Private Wendland and his seven red-scarved buddies of the 1st Platoon Team B operations crew are sitting in the mobile platoon control center following the Army adage, ''Hurry up and wait.''
They are going to have a rare exercise - the last one was held more than half a year ago, so as not to seem provocative to any watching Soviet satellites - in setting the older Pershing 1a to an erect launching position. But the expected West German guests from the 330th Grenadier Tank Battalion have not yet arrived for the demonstration.
On the floor next to the team is the double-combination safe with the ciphers to decode and authenticate any incoming target orders from the national command authority in Washington. Outside is the phalanx of trucks with the frequency-hopping satellite communications terminal, the radio monitor, the radio teletype, the radio set monitor with secure means of voice communication, the communication rack, the wrecker to mate and demate the missile with the erector-launcher (EL), and the tractor to pull the EL.
It is all going to become very familiar to the West German public in the next six months. It is an open secret that the 56th Field Artillery Battalion at Schwabisch Gmund is going to get the first battery of nine Pershing IIs come Dec. 15. And it is no secret at all that thousands of antinuclear demonstrators are going to congregate at this site to protest the Pershing II, and that there will be massive TV coverage of the whole confrontation.
The new Pershing in West Germany and the new cruise missiles being installed in Britain and Italy will be the first NATO land-based missiles capable of reaching Soviet territory since the mid-1960s. As such, they have already triggered threats of retaliation from the Soviet Union - and set off a mass peace movement in West Germany, Britain, the Netherlands, and elsewhere in Protestant northern Europe.
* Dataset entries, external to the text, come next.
DFT results

With r2SCAN, we obtain for an O atom (neighbours Ga at 1.82 Å (which has 3 O), Ga at 1.89 Å (4 O), Zn at 2.18 Å (4 O); 2.22 Å from the defect) at an O vacancy holding one H (charge 0; as H on metal; the missing O was bonded to 1 In, 1 Ga and 1 Zn; nearest metals Zn at 1.7 Å, In at 2.0 Å, Ga at 2.4 Å, Ga at 3.4 Å and Ga at 3.6 Å) in amorphous InGaZnO4 quenched at 3 K/ps (remark: not checked against measurements; a learned potential made the glass; this form is never the stable one in HSE06) a ¹⁷O isotropic hyperfine coupling constant of -33.9 MHz, a smallest-magnitude principal value of the ¹⁷O hyperfine tensor of -18.0 MHz, an intermediate-magnitude principal value of the ¹⁷O hyperfine tensor of -18.5 MHz and a ¹⁷O HFC tensor principal value of greatest magnitude of -65.3 MHz.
compound; symmetry; method; remark; formation energy from the elements [eV per atom]; experiment
InB2N2P; Cm; DFT (LDA); -; -0.30; -
Sr2HfTiO6; Amm2; DFT-PBE; -; -3.20; -
HfZrN2; C2/m; DFT-PBEsol; -; -1.61; -
NbZr2SnO8; Amm2; MACE-MPA-0 (machine-learned potential); -; -2.81; -
CrReCo2P2; Pmn21; PET-OMat-S (machine-learned potential); -; -0.47; -
K3PdMnO4; Cmcm; PBE+U; -; -1.61; -
stishovite (silicon(IV) oxide); P4_2/mnm; r²SCAN+rVV10; doubtful: it includes the strain energy of another functional's geometry; -3.00; formation enthalpy = -874.4 kJ/mol, or -3.0207 eV/atom (stishovite, 298 K)
SnZr2CGe2; P3m1; DFT (LDA); -; 0.24; -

| compound | symmetry | theory | volume [Å³/atom] |
|---|---|---|---|
| Ta2RhPt | Cmmm | MACE-MPA-0 (machine-learned potential) | 16.2 |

The 56th Brigade seems unconcerned about the controversy. The troops have a job to do, and they'll do it. West German police will be responsible for demonstrators outside the five fences on the road approach to this site and the two fences on the side where woods abut this airstrip.
Maj. Anthony M. Maravola, the brigade public affairs officer, says that the demonstrators are expected to be peaceful - but he adds that anyone who does penetrate the fence would be considered a saboteur.
There is the usual GI skepticism here about whether the glitches can really be shaken out of the Pershing II before the deployment date - or whether the brigade itself will be ready, given the political ban on any preparations while Euromissile arms control talks continue in Geneva (through Nov. 15). But Dec. 15 remains the scheduled date for IOC - initial operational capability.
So far the crews have not trained on the Pershing II, one crew member said. They will get training at Ft. Sill, Okla., before installation.
The ELs have not yet been converted to take the new missiles. The Pershing II - despite a weight 50 percent higher than the Pershing 1a, a doubled range, and terminal guidance that gives a tenfold greater accuracy - will still have the same dimensions as the Pershing 1a. It can therefore use the same EL, though its shift in center of gravity will require some rejigging of the scaffolding.